> _Aim of the exercise_:
Report every line below that carries the word "local".

------ Task material ------

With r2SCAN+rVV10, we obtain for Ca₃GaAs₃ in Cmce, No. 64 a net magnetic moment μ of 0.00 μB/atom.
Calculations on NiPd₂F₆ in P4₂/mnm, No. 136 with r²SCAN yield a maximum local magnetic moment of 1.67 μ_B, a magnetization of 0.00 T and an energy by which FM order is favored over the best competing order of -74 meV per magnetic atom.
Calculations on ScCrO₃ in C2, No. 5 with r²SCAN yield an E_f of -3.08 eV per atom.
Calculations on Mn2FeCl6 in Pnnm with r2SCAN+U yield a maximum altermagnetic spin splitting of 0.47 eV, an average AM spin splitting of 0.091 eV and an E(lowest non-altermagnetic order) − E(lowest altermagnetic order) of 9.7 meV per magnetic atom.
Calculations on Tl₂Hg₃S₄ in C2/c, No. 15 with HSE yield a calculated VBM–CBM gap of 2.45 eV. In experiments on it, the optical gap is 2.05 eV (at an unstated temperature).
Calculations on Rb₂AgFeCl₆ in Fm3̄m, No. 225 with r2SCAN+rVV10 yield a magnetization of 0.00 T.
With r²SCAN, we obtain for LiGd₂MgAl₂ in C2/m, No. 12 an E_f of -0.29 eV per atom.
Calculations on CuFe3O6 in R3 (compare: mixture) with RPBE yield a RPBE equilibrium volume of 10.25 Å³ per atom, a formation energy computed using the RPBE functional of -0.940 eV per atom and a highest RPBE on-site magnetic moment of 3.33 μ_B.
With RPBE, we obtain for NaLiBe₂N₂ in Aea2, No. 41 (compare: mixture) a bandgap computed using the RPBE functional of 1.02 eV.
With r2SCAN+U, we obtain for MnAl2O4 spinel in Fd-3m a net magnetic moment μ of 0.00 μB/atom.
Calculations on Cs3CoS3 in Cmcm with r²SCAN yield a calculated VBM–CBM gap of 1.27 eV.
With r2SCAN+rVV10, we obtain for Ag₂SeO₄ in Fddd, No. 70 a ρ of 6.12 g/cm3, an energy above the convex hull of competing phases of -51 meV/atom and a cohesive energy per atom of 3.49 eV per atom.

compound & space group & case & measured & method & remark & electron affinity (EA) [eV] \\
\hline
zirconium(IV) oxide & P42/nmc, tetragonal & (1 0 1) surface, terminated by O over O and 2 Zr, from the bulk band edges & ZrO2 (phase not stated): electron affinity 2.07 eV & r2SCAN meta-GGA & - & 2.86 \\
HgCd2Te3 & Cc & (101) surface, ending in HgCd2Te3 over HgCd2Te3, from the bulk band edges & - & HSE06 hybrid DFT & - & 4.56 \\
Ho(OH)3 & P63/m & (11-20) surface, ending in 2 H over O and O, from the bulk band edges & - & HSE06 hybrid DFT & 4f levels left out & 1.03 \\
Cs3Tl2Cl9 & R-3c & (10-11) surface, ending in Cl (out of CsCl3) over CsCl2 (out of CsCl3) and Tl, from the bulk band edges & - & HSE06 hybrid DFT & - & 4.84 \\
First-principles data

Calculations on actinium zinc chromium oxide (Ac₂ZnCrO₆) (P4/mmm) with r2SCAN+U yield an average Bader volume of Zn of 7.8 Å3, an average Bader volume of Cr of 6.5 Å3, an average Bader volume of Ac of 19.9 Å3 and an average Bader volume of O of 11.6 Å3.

------
------ Task material ------

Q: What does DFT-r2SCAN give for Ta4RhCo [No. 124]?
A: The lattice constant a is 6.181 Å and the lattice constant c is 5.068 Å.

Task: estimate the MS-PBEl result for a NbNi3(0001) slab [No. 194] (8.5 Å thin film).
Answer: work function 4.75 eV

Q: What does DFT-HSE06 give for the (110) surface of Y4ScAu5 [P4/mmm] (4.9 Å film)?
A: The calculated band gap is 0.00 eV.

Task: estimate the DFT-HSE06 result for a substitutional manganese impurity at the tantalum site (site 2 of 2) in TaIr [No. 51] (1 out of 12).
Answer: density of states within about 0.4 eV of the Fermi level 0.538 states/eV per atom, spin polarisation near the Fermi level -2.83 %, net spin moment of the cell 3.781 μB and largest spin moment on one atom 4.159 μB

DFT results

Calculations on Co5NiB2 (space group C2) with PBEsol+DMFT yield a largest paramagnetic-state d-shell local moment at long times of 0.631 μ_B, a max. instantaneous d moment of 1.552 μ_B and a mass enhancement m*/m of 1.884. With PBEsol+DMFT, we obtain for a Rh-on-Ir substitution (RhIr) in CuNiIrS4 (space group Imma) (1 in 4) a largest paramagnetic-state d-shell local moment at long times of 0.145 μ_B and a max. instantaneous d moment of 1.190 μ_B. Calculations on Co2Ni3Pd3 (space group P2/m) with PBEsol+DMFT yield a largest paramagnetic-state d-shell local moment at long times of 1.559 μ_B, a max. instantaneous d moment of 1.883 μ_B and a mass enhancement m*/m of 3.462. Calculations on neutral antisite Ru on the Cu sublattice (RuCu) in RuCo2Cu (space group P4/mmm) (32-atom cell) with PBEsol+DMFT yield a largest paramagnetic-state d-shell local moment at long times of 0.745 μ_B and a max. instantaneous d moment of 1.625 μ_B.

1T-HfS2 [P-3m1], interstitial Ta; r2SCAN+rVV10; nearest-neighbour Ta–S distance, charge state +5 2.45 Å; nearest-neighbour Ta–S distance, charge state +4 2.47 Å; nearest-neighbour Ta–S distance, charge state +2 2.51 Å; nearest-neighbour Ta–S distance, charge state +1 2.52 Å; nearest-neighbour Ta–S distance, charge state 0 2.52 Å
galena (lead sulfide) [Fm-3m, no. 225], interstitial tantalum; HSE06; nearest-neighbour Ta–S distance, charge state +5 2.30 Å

------

> _Task answer_:
Calculations on NiPd₂F₆ in P4₂/mnm, No. 136 with r²SCAN yield a maximum local magnetic moment of 1.67 μ_B, a magnetization of 0.00 T and an energy by which FM order is favored over the best competing order of -74 meV per magnetic atom.
Calculations on Co5NiB2 (space group C2) with PBEsol+DMFT yield a largest paramagnetic-state d-shell local moment at long times of 0.631 μ_B, a max. instantaneous d moment of 1.552 μ_B and a mass enhancement m*/m of 1.884. With PBEsol+DMFT, we obtain for a Rh-on-Ir substitution (RhIr) in CuNiIrS4 (space group Imma) (1 in 4) a largest paramagnetic-state d-shell local moment at long times of 0.145 μ_B and a max. instantaneous d moment of 1.190 μ_B. Calculations on Co2Ni3Pd3 (space group P2/m) with PBEsol+DMFT yield a largest paramagnetic-state d-shell local moment at long times of 1.559 μ_B, a max. instantaneous d moment of 1.883 μ_B and a mass enhancement m*/m of 3.462. Calculations on neutral antisite Ru on the Cu sublattice (RuCu) in RuCo2Cu (space group P4/mmm) (32-atom cell) with PBEsol+DMFT yield a largest paramagnetic-state d-shell local moment at long times of 0.745 μ_B and a max. instantaneous d moment of 1.625 μ_B.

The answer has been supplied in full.